Hello older professionals.
Back in the day, professional civil engineering consultants rates used to be calculated as multipliers of salary. Days long gone now.
I'm wanting to review our company performance against old multipliers, but I cannot remember what the multiplier was, or to what number it was applied...
As a clue, I 'think' it was applied to basic, headline employee salary, and I think it had a value of 1.8 for a simple return of all costs, and a top value of er, dunno. 2.4? 3.2?
Any memories or links gratefully received.
Hi Mr Magnolia (any chance of a proper name by the way. Even if it's only a first name ?)
I'm a retired QS and, over the course of my professional career, have used various multipliers, depending on the level of overheads. When preparing claims it was necessary to substantiate the level of overheads and 2.4 would be about right for a large company with significant head office overheads. For smaller one man bands, however, it could be as low as the 1.8 you mentioned.
These days I find it depends on who I am working for. Large multinationals get a higher multiplier than small private companies. I find the smaller companies come back for more, where as there is no customer loyalty in large companies, so I charge more.
Thanks guys.
Next question is whether the multiplier is applied to standard salary, or salary plus employers NI, pension etc.

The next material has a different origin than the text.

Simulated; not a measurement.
{"material": "Im-3m Mo(100) on C2/c LuNbO₄(110)", "family": "metals on semiconductors and insulators", "design": {"substrate": "LuNbO4", "film": "Mo", "fit": 1}, "method": "One abrupt interface between two stoichiometric slabs in vacuum, at 0 K, with the film strained to the substrate. Indices are on the axes of each space group's standard setting. Each crystal was relaxed beforehand in r²SCAN+rVV10 in VASP. The learned potential PET-MAD ranked its faces and endings, and with D3 chose the arrangement, and but for magnetic metals and some other magnets set the film's thinning and inner displacements and each slab's far face, which DFT holds as they are. r²SCAN+rVV10 in our DFT code (PAW, 480 eV, dipole correction) relaxed up to 6 Å on each side of the interface, and the same atoms of each slab alone, for up to three pairs of endings. The values are those of the pair with the highest work of separation less the cost of its two cuts, which is the potential's less what the bare slabs gain in DFT. Band edges are those of the unstrained bulk crystals in HSE06, plus any spin–orbit shift from r²SCAN in VASP, lined up by the atoms' potentials in each slab's middle, and followed to the interface along any field there.", "check_against_measurements": {"summary": "The barriers were compared with published measurements on 249 pairs, whatever face was measured and with a pair's two barriers related by its measured gap, and were 0.45 eV off for electrons and 0.53 for holes (root mean square), with the largest misses on wide gaps. Their differences between two substrates under one metal beat predicting none, though for electrons only narrowly without the gaps of over 5 eV, but those between two metals on one substrate didn't: they were 0.44 eV off against 0.38, though 70% of those measured at 0.2 eV or more had the right sign. The works were compared with those of 62 pairs, mostly from liquid drops on ceramics or glass and then raised by 28% (the median by which the solid metals' calculated surface energies exceed their liquids' measured surface tensions), and were 0.76 J/m² too high on average, most of all on nitrides, SiC and diamond, and their differences were worse than predicting none (1.04 against 0.54 J/m²). The dipole is unchecked. Where two metals' barriers were calculated to differ by 0.65 eV or more, the measured difference was typically a third of that, so a ranking of metals is the calculation's, and may not hold in real contacts. The 25 electron barriers that were calculated at 0.6 eV or less, with 1.5 eV or more for holes, were 0.5 eV too low on average. About a fifth of the library was added after this comparison: most of its magnets, ordered alloys and semimetals, every crystal of over 24 atoms, and those with Pr, Nd or a noble gas. Eleven electron barriers with those metals, seven of them Cr's, were then 0.77 eV off, or 0.43 without Cr on BN, which was 2.2 eV too low. Three more were stopped unfinished.", "properties": {"electron barrier": {"bar": "missed, with an error in a change of substrate of 0.63 eV, against a bar of 0.40 and 1.31 for predicting no change", "least_change_taken_as_resolved": "0.65 eV"}, "hole barrier": {"bar": "missed, with an error in a change of substrate of 0.80 eV, against a bar of 0.40 and 1.71 for predicting no change", "least_change_taken_as_resolved": "0.8 eV"}}, "failed": {"a barrier's change between two metals on one substrate": "an error of 0.44 eV, against a bar of 0.40 and 0.38 for predicting no change", "work of separation": "an error in a change of 1.04 J/m², against a bar of 0.45 and 0.54 for predicting no change"}}, "known_limit": "Against measurements of liquid metals on crystals with a gap, this method's works of separation did worse than predicting no change. They are those of ideal, clean faces, and can be many times the measured ones, above all on diamond, SiC and nitrides. Where our DFT code holds a lanthanide's 4f shell in the core, it uses pslibrary's PAW files with an added f projector. That projector was set by agreement with VASP, so a repeat in VASP isn't wholly independent.", "warnings": ["The 4f electrons of Lu are held in the core, as for a trivalent atom, by pslibrary's PAW files with an added f projector that was set by agreement with VASP.", "Nothing tests how far the two crystals would react in time, or whether this interface could be grown. Other faces, endings or oxygen contents can give very different values."], "caution": "Some of these results are doubtful; see the notes after them.", "substrate": {"formula": "LuNbO4", "space_group": "C2/c", "lattice_lengths_A": [6.954, 10.71, 5.019], "face": "(110)", "cells_in_the_ending": 1, "outer_planes_before_relaxing": "LuO, O₂ at 0.6 Å, Nb at 1.3 Å, O at 1.6 Å", "on_the_relaxed_bare_face": "each element's outermost atom lies at a depth of 0.0 Å for O, 0.5 Å for Lu and 1.3 Å for Nb", "hse06_gap_eV": 5.2, "r2scan_rvv10_gap_without_spin_orbit_coupling_eV": 4.1, "spin_orbit_coupling_included": true, "bare_ionisation_energy_eV": 6.51, "bare_electron_affinity_eV": 1.31}, "film": {"formula": "Mo", "space_group": "Im-3m", "lattice_lengths_A": [3.149, 3.149, 3.149], "face": "(100)", "cells_in_the_ending": 1, "outer_planes_before_relaxing": "Mo, Mo at 1.6 Å", "note": "The lattice lengths are the unstrained crystal's, and the bare levels the strained film's.", "bare_work_function_eV": 3.97}, "fit": "6 cells of Mo(100) on 2 of LuNbO₄(110), with [010] along [1-10], in 59.6 Å² and 144 atoms; the film is strained by +3.0% and −2.7% in the plane and +0.1% along its normal", "values": {"electron_barrier_eV": 1.23, "hole_barrier_eV": 3.98, "work_of_separation_J_per_m2": 1.64, "shortest_distance_across_A": 2.05, "interface_dipole_eV": 1.44}, "standard_errors": {}, "definitions": {"electron_barrier_eV": "The substrate's conduction edge less the Fermi level.", "hole_barrier_eV": "The Fermi level less the substrate's valence edge.", "work_of_separation_J_per_m2": "The energy to part the interface into two relaxed slabs, with the film still strained.", "shortest_distance_across_A": "The shortest distance between an atom of the substrate and one of the film.", "interface_dipole_eV": "How far joining raises the film's levels against the substrate's, from where a common vacuum level puts them."}, "search": ["the learned potential PET-MAD, with D3's dispersion, relaxed 32 placings, and has a work of separation of 1.69 J/m² for this one", "LuNbO₄ ends, before relaxing and in one cell of its face, in LuO, O₂ at 0.6 Å, Nb at 1.3 Å, O at 1.6 Å"], "other_endings": [], "bonding": "shortest distance across 2.05 Å (Mo–O, the film's atom first); contacts within 1.17 times their covalent radii and 0.7 Å of both atoms' shortest: Mo–O 8.4 per nm² at 2.05–2.35 Å, Mo–Lu 3.4 per nm² at 2.78–3.58 Å", "structure": {"cell_A": [[-2.336, 5.942, 0.0], [-7.701, -5.942, 0.0], [0.0, 0.0, 44.8]], "symbols": "O Lu O O Nb O O Nb O O Lu O O Lu O O Nb O O Nb O O Lu O O Lu O O Nb O O Nb O O Lu O O Lu O O Nb O O Nb O O Lu O O Lu O O Nb O O Nb O O Lu O O Lu O O Nb O O Nb O O Lu O O Lu O O Nb O O Nb O O Lu O O Lu O O Nb O O Nb O O Lu O Mo Mo Mo Mo Mo Mo Mo Mo Mo Mo Mo Mo Mo Mo Mo Mo Mo Mo Mo Mo Mo Mo Mo Mo Mo Mo Mo Mo Mo Mo Mo Mo Mo Mo Mo Mo Mo Mo Mo Mo Mo Mo Mo Mo Mo Mo Mo Mo", "substrate_atoms": 96, "positions_from_the_learned_potential_A": [[-1.16, -0.09, 7.2], [-2.56, -1.72, 7.73], [-4.04, 2.19, 7.82], [-1.45, 2.72, 8.13], [-5.25, 0.86, 8.46], [-3.9, -0.46, 8.82], [-3.84, 4.27, 9.49], [-2.64, 2.81, 9.62], [-1.35, 0.99, 10.06], [-3.83, 1.6, 10.51], [-2.9, -0.46, 10.9], [-1.49, 3.54, 10.89], [-4.14, 3.91, 12.1], [-5.39, 1.99, 12.08], [-4.43, -0.11, 12.52], [-1.93, 0.51, 12.81], [-2.9, 4.52, 13.32], [-1.69, 3.15, 13.62], [-4.28, 2.07, 14.03], [-3.07, 0.7, 14.34], [-1.71, -1.23, 14.84], [-4.22, -0.61, 15.14], [-5.58, 3.23, 15.55], [-1.86, 1.32, 15.6], [-4.46, 1.67, 16.7], [-0.74, -0.24, 16.74], [-2.1, 3.6, 17.16], [-2.27, -1.73, 17.45], [-3.25, 2.29, 17.96], [-2.03, 0.91, 18.26], [-4.63, -0.16, 18.68], [-3.42, -1.53, 18.98], [-4.39, 2.48, 19.48], [-1.89, 3.1, 19.8], [-0.92, 1.0, 20.17], [-2.24, -0.88, 20.24], [-2.12, 5.35, 21.32], [-3.45, 3.51, 21.39], [-2.37, 1.48, 21.94], [-4.91, 2.02, 22.32], [-3.69, 0.27, 22.67], [-2.46, -1.12, 22.83], [-2.37, 3.6, 23.44], [-0.99, 2.29, 23.6], [-4.71, 0.3, 24.34], [-2.16, 1.13, 24.7], [-1.39, -1.04, 24.62], [-5.11, 3.1, 24.93], [-6.18, -0.09, 7.2], [-7.58, -1.72, 7.73], [-6.72, -3.75, 7.82], [-6.47, 2.72, 8.13], [-7.93, -5.08, 8.46], [-8.92, -0.46, 8.82], [-6.52, -1.67, 9.49], [-5.32, -3.13, 9.62], [-6.37, 0.99, 10.06], [-6.51, -4.34, 10.51], [-7.92, -0.46, 10.9], [-4.17, -2.4, 10.89], [-6.82, -2.04, 12.1], [-8.07, -3.95, 12.08], [-9.45, -0.11, 12.52], [-6.94, 0.51, 12.81], [-5.58, -1.42, 13.32], [-4.37, -2.8, 13.62], [-6.97, -3.87, 14.03], [-8.09, 0.7, 14.34], [-6.73, -1.23, 14.84], [-9.24, -0.61, 15.14], [-8.26, -2.72, 15.55], [-6.88, 1.32, 15.6], [-7.14, -4.28, 16.7], [-5.75, -0.24, 16.74], [-4.78, -2.34, 17.16], [-7.29, -1.73, 17.45], [-5.93, -3.65, 17.96], [-7.05, 0.91, 18.26], [-9.65, -0.16, 18.68], [-8.44, -1.53, 18.98], [-7.07, -3.46, 19.48], [-4.55, -2.85, 19.84], [-5.95, 1.0, 20.18], [-7.22, -0.91, 20.26], [-4.86, -0.5, 21.48], [-6.11, -2.49, 21.36], [-7.35, 1.23, 22.0], [-7.55, -3.99, 22.07], [-8.68, 0.0, 22.63], [-7.55, -1.53, 22.94], [-5.03, -2.55, 23.36], [-6.19, 1.99, 23.83], [-7.59, -5.59, 23.97], [-7.33, 0.59, 24.63], [-6.18, -1.32, 24.63], [-7.6, -3.15, 25.11], [-2.39, -0.21, 37.6], [-2.67, 4.74, 36.25], [-2.4, -0.21, 34.59], [-2.67, 4.74, 33.06], [-2.4, -0.22, 31.43], [-2.69, 4.74, 29.98], [-2.4, -0.24, 28.15], [-2.39, 4.67, 27.08], [-3.56, 2.76, 37.6], [-1.5, 1.77, 36.25], [-3.57, 2.76, 34.59], [-1.51, 1.77, 33.06], [-3.58, 2.75, 31.44], [-1.52, 1.76, 29.91], [-3.55, 2.7, 28.25], [-1.56, 1.78, 26.68], [-5.35, -1.2, 37.6], [-3.29, -2.19, 36.25], [-5.36, -1.2, 34.59], [-3.29, -2.19, 33.06], [-5.35, -1.2, 31.43], [-3.3, -2.18, 29.91], [-5.37, -1.16, 28.12], [-3.28, -2.35, 26.85], [-6.52, 1.77, 37.6], [-4.46, 0.78, 36.25], [-6.52, 1.77, 34.59], [-4.46, 0.78, 33.06], [-6.51, 1.78, 31.45], [-4.45, 0.76, 29.87], [-6.52, 1.78, 28.3], [-4.38, 0.66, 26.7], [-8.3, -2.19, 37.6], [-6.25, -3.18, 36.25], [-8.31, -2.19, 34.59], [-6.25, -3.18, 33.06], [-8.32, -2.19, 31.49], [-6.23, -3.17, 29.95], [-8.26, -2.17, 28.41], [-6.53, -3.25, 26.88], [-7.14, -5.16, 37.6], [-7.42, -0.21, 36.25], [-7.14, -5.16, 34.59], [-7.42, -0.21, 33.06], [-7.14, -5.16, 31.48], [-7.4, -0.21, 29.95], [-7.18, -5.12, 28.4], [-7.57, 0.13, 26.8]], "relaxed_positions_A": [[-1.16, -0.09, 7.2], [-2.56, -1.72, 7.73], [-4.04, 2.19, 7.82], [-1.45, 2.72, 8.13], [-5.25, 0.86, 8.46], [-3.9, -0.46, 8.82], [-3.84, 4.27, 9.49], [-2.64, 2.81, 9.62], [-1.35, 0.99, 10.06], [-3.83, 1.6, 10.51], [-2.9, -0.46, 10.9], [-1.49, 3.54, 10.89], [-4.14, 3.91, 12.1], [-5.39, 1.99, 12.08], [-4.43, -0.11, 12.52], [-1.93, 0.51, 12.81], [-2.9, 4.52, 13.32], [-1.69, 3.15, 13.62], [-4.28, 2.07, 14.03], [-3.07, 0.7, 14.34], [-1.71, -1.23, 14.84], [-4.22, -0.61, 15.14], [-5.58, 3.23, 15.55], [-1.86, 1.32, 15.6], [-4.46, 1.67, 16.7], [-0.74, -0.24, 16.74], [-2.1, 3.6, 17.16], [-2.27, -1.73, 17.45], [-3.25, 2.29, 17.96], [-2.03, 0.91, 18.26], [-4.63, -0.16, 18.68], [-3.42, -1.53, 18.98], [-4.39, 2.48, 19.48], [-1.89, 3.09, 19.77], [-0.91, 1.0, 20.19], [-2.21, -0.89, 20.2], [-2.11, 5.34, 21.27], [-3.45, 3.51, 21.4], [-2.4, 1.5, 21.86], [-4.92, 2.04, 22.29], [-3.71, 0.33, 22.67], [-2.46, -1.07, 22.76], [-2.33, 3.64, 23.41], [-0.99, 2.28, 23.54], [-4.73, 0.31, 24.35], [-2.2, 1.11, 24.57], [-1.4, -1.03, 24.55], [-4.99, 3.15, 24.81], [-6.18, -0.09, 7.2], [-7.58, -1.72, 7.73], [-6.72, -3.75, 7.82], [-6.47, 2.72, 8.13], [-7.93, -5.08, 8.46], [-8.92, -0.46, 8.82], [-6.52, -1.67, 9.49], [-5.32, -3.13, 9.62], [-6.37, 0.99, 10.06], [-6.51, -4.34, 10.51], [-7.92, -0.46, 10.9], [-4.17, -2.4, 10.89], [-6.82, -2.04, 12.1], [-8.07, -3.95, 12.08], [-9.45, -0.11, 12.52], [-6.94, 0.51, 12.81], [-5.58, -1.42, 13.32], [-4.37, -2.8, 13.62], [-6.97, -3.87, 14.03], [-8.09, 0.7, 14.34], [-6.73, -1.23, 14.84], [-9.24, -0.61, 15.14], [-8.26, -2.72, 15.55], [-6.88, 1.32, 15.6], [-7.14, -4.28, 16.7], [-5.75, -0.24, 16.74], [-4.78, -2.34, 17.16], [-7.29, -1.73, 17.45], [-5.93, -3.65, 17.96], [-7.05, 0.91, 18.26], [-9.65, -0.16, 18.68], [-8.44, -1.53, 18.98], [-7.07, -3.46, 19.48], [-4.55, -2.86, 19.81], [-5.95, 1.0, 20.21], [-7.19, -0.92, 20.22], [-4.86, -0.49, 21.47], [-6.08, -2.5, 21.35], [-7.4, 1.27, 21.89], [-7.57, -3.96, 21.99], [-8.65, 0.0, 22.58], [-7.5, -1.49, 22.85], [-5.02, -2.54, 23.31], [-6.21, 2.03, 23.9], [-7.6, -5.57, 23.89], [-7.37, 0.55, 24.55], [-6.18, -1.34, 24.58], [-7.56, -3.14, 24.99], [-2.41, -0.29, 37.48], [-2.69, 4.66, 36.12], [-2.41, -0.29, 34.46], [-2.69, 4.66, 32.93], [-2.42, -0.3, 31.31], [-2.71, 4.66, 29.84], [-2.43, -0.32, 28.07], [-2.34, 4.55, 26.92], [-3.57, 2.68, 37.48], [-1.52, 1.69, 36.12], [-3.58, 2.68, 34.46], [-1.52, 1.69, 32.93], [-3.59, 2.67, 31.31], [-1.54, 1.67, 29.8], [-3.56, 2.63, 28.14], [-1.69, 1.71, 26.58], [-5.36, -1.28, 37.48], [-3.31, -2.27, 36.12], [-5.37, -1.28, 34.46], [-3.31, -2.27, 32.93], [-5.36, -1.28, 31.31], [-3.31, -2.26, 29.8], [-5.39, -1.29, 28.06], [-3.34, -2.43, 26.7], [-6.53, 1.69, 37.48], [-4.47, 0.7, 36.12], [-6.54, 1.69, 34.46], [-4.48, 0.7, 32.93], [-6.54, 1.7, 31.33], [-4.47, 0.68, 29.78], [-6.54, 1.69, 28.21], [-4.46, 0.57, 26.67], [-8.32, -2.27, 37.48], [-6.26, -3.26, 36.12], [-8.33, -2.27, 34.46], [-6.27, -3.26, 32.93], [-8.33, -2.27, 31.34], [-6.26, -3.26, 29.83], [-8.28, -2.26, 28.28], [-6.51, -3.3, 26.74], [-7.15, -5.25, 37.48], [-7.43, -0.29, 36.12], [-7.16, -5.24, 34.46], [-7.43, -0.29, 32.93], [-7.17, -5.24, 31.35], [-7.41, -0.29, 29.83], [-7.18, -5.21, 28.25], [-7.64, 0.06, 26.69]], "largest_force_eV_per_A": 0.117}, "notes_on_the_results": {"warnings": ["Relaxation hadn't settled in the joined cell (0.12 eV/Å)."]}, "run_times": ["structure search with the learned potential PET-MAD and D3 (144 atoms): 252 s on 16 vCPUs (AMD EPYC).", "r²SCAN+rVV10 potentials and edges of a bulk crystal in our DFT code (12 atoms): 8 s on 16 vCPUs (AMD EPYC).", "HSE06 band edges of a bulk crystal in our DFT code (12 atoms): 42 s on 16 vCPUs (AMD EPYC).", "r²SCAN+rVV10 relaxation of a slab in our DFT code, 4 runs (96 to 144 atoms): 665 to 6,544 s each on 16 vCPUs (Intel Xeon).", "r²SCAN+rVV10 single point of a slab in our DFT code (144 atoms): 1,262 s on 60 vCPUs (Intel Xeon).", "r²SCAN+rVV10 single point of a slab in our DFT code (96 atoms): 460 s on 16 vCPUs (Intel Xeon).", "r²SCAN+rVV10 relaxation of a slab in our DFT code (48 atoms): 115 s on 16 vCPUs (Intel Xeon).", "r²SCAN+rVV10 single point of a slab in our DFT code (48 atoms): 176 s on 16 vCPUs (Intel Xeon)."]}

My memory of things from the mid eighties is of the 1.18 being used for site/RE staff, where no element of profit was expected.
Cheers
Donald
Hi Donald,
Personally I have always applied a multiplier to 'Cost' which includes things like Pension, NHI etc. but excludes things like company transport or accommodation costs.
Thanks for that.
I'm trying to multiply as low a cost number as possible, as I am on a mission to demonstrate that really, we can afford to pay more to staff.